In our case, it is not.
There is no issue presented in this case or cases in which testimony is being provided in Spanish that is at issue.
It's not as if it's a case-specific issue.
And thirdly, there's a showing of specific bias and by that I mean the... in the hypothetical case, the black African-American juror, demonstrates a potential bias against the prosecution or... or favor for the defendant.
In our case, the juror shows neither a... bent... a partial bias for the defendant or an antithesis... antithetical position to the State.
I think that is what really separates ours, and why we think it's very narrow.
While it's very important, it's very narrow at the same time.
We do not encompass disparate impact.
And I think it's my hypothetical--
Unknown Speaker: --May I just question that?
You say you don't encompass disparate impact.
But doesn't your Latino name example rest on a disparate analysis?
Mr. Kimerling: No, it rests on the fact that that is a part of his national origin... that is the name.
Unknown Speaker: Well, but it isn't always.
Mr. Kimerling: That's correct.
Unknown Speaker: And it may well be true that the prosecutor is 100 percent sincere in believing that people... if he's had bad experience with the people with Latino names.
Mr. Kimerling: Well, I think the difference is that we're looking at traits in the Fourteenth Amendment context that have led to discrimination.
After all, the most derogatory remark directed at Latinos is spic, and that comes from... from a... a characterization of how somebody might say I speak English, based on language.
The Congress has enacted numbers of provisions and regulatory agencies to protect language minorities.
Spanish surname is a basis by which the census counts Latinos.
Unknown Speaker: Mr. Kimerling, I think that hypothetical would come out the way you do... the way you suggest, that is, that it would be in violation of Batson.
But it... to my mind, it... that would be the result only because no, no trial judge in his right mind would believe that argument.

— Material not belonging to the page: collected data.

Task: estimate the DFT-r2SCAN result for Hf substituting for Fe in L12 Fe3Pt (Pm-3m) (1 in 24).
Answer: average nearest-neighbor distance at the 12-coordinate dopant site 2.774 Å and volume change per atom 2.009 %

Q: What does DFT-r2SCAN give for In5LiPr (P4/mmm, #123)?
A: The magnetic moment is 0.37 μ_B/atom.

Q: What does vdW-DF3-opt2 give for Ba8CuPd3 (R-3m, #166)?
A: The D(E) averaged from about 0.4 eV below to about 0.4 eV above E_F is 0.782 states/eV per atom.

Task: estimate the DFT-PBEsol result for a neutral zirconium-on-cobalt antisite (Zr_{Co}) in Co2Hf2In5Zr2 (P2/m, #10) (33-atom cell, from the pure elements).
Answer: defect formation energy 3.29 eV

Task: estimate the DFT-HSE06 result for a (001) film of Y3Ag8 (about 11 Å thick ({210} on the underlying cubic axes), with Li for the outermost Ag).
Answer: work function 3.12 eV

Task: estimate the LAK result for AsAuSn (C2, #5) (remark: doubtful: the gap is so narrow that the bands may be inverted).
Answer: directional harmonic mean hole mass ⟨1/m_h*⟩⁻¹ 0.229 m_0

Q: What does DFT-PBEsol give for the (001) surface of Au8InSn2 (C2/m) (12.9 Å film)?
A: The mean nearest-neighbour distance is 2.780 Å, the film thickness (nucleus to nucleus) is 11.58 Å and the min. internuclear distance is 2.701 Å.

Task: estimate the DFT-r2SCAN result for the (0 1 0) facet of AsAuTe (Cm, #8) (4.0 Å film).
Answer: D(E) averaged from about 0.2 eV below to about 0.2 eV above E_F 0.433 states/eV per atom

Task: estimate the DFT-PBEsol result for Cu2MgSc (P4/mmm, #123).
Answer: D(E) averaged from about 0.4 eV below to about 0.4 eV above E_F 0.538 states/eV per atom

Q: What does DFT-HSE06 give for strontium-site lanthanum (La_{Sr}) in GeS5Sr4 (I4, #79) (1 in 16) (remark: doubtful: the cells may differ in a second way, such as a distortion that only some of them made, so their differences needn't come from the stated change)?
A: The theoretical maximum bandgap in the neighbourhood of the Fermi energy is 2.788 eV and the theoretical occupied-unoccupied gap is 0.000 eV.

Q: What does DFT-HSE06 give for Cu2GaZr (P63/mmc, #194)?
A: The theoretical energy gap is 0.00 eV.

Q: What does vdW-DF-cx give for a neutral ruthenium monovacancy (V_{Ru}) (site 3 of 4) in Al6IrNiRu4 (P4mm, #99) (48-atom cell, from the pure elements) (remark: doubtful: it includes the strain energy of another functional's geometry)?
A: The defect formation energy is 1.47 eV.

Mr. Kimerling: Well, Your Honor, that--
Unknown Speaker: That's why that comes out.
Mr. Kimerling: --That... that might be, but I... but I think that had a trial judge found so, it would still be a per se question before this court, and not one clearly erroneous.
In the same way that we ask this Court to address this question as a per se violation, the reliance on a per se violation is very important, because it... you can't prove pretext, because if you go from the will... I will try to the very difficult, you always have something on the record.
Secondly, as I point out, it doesn't undermine... a per se rule does not undermine the primary purpose of peremptory challenges, which is to eliminate jurors that are potentially biased.
Unknown Speaker: You probably should address the second question, Mr. Kimerling, the standard of review.
Mr. Kimerling: If I just might put one more point on this, because we believe that the second question doesn't affect us because we have a per se violation here.
But let me just put one more point here which is that the... there is a nondiscriminatorial alternative.
I think in the context of the Fourteenth Amendment, that's very valid.
They can be instructed if there's a difference to... to pass a note to the judge and the judge will clarify it.
You do not have to eliminate these people as a group.
Unknown Speaker: Well, you would have a better case I suppose if... if one of these... if the prosecutor asks, can you follow the interpreter, and he says, of course, I can and I will.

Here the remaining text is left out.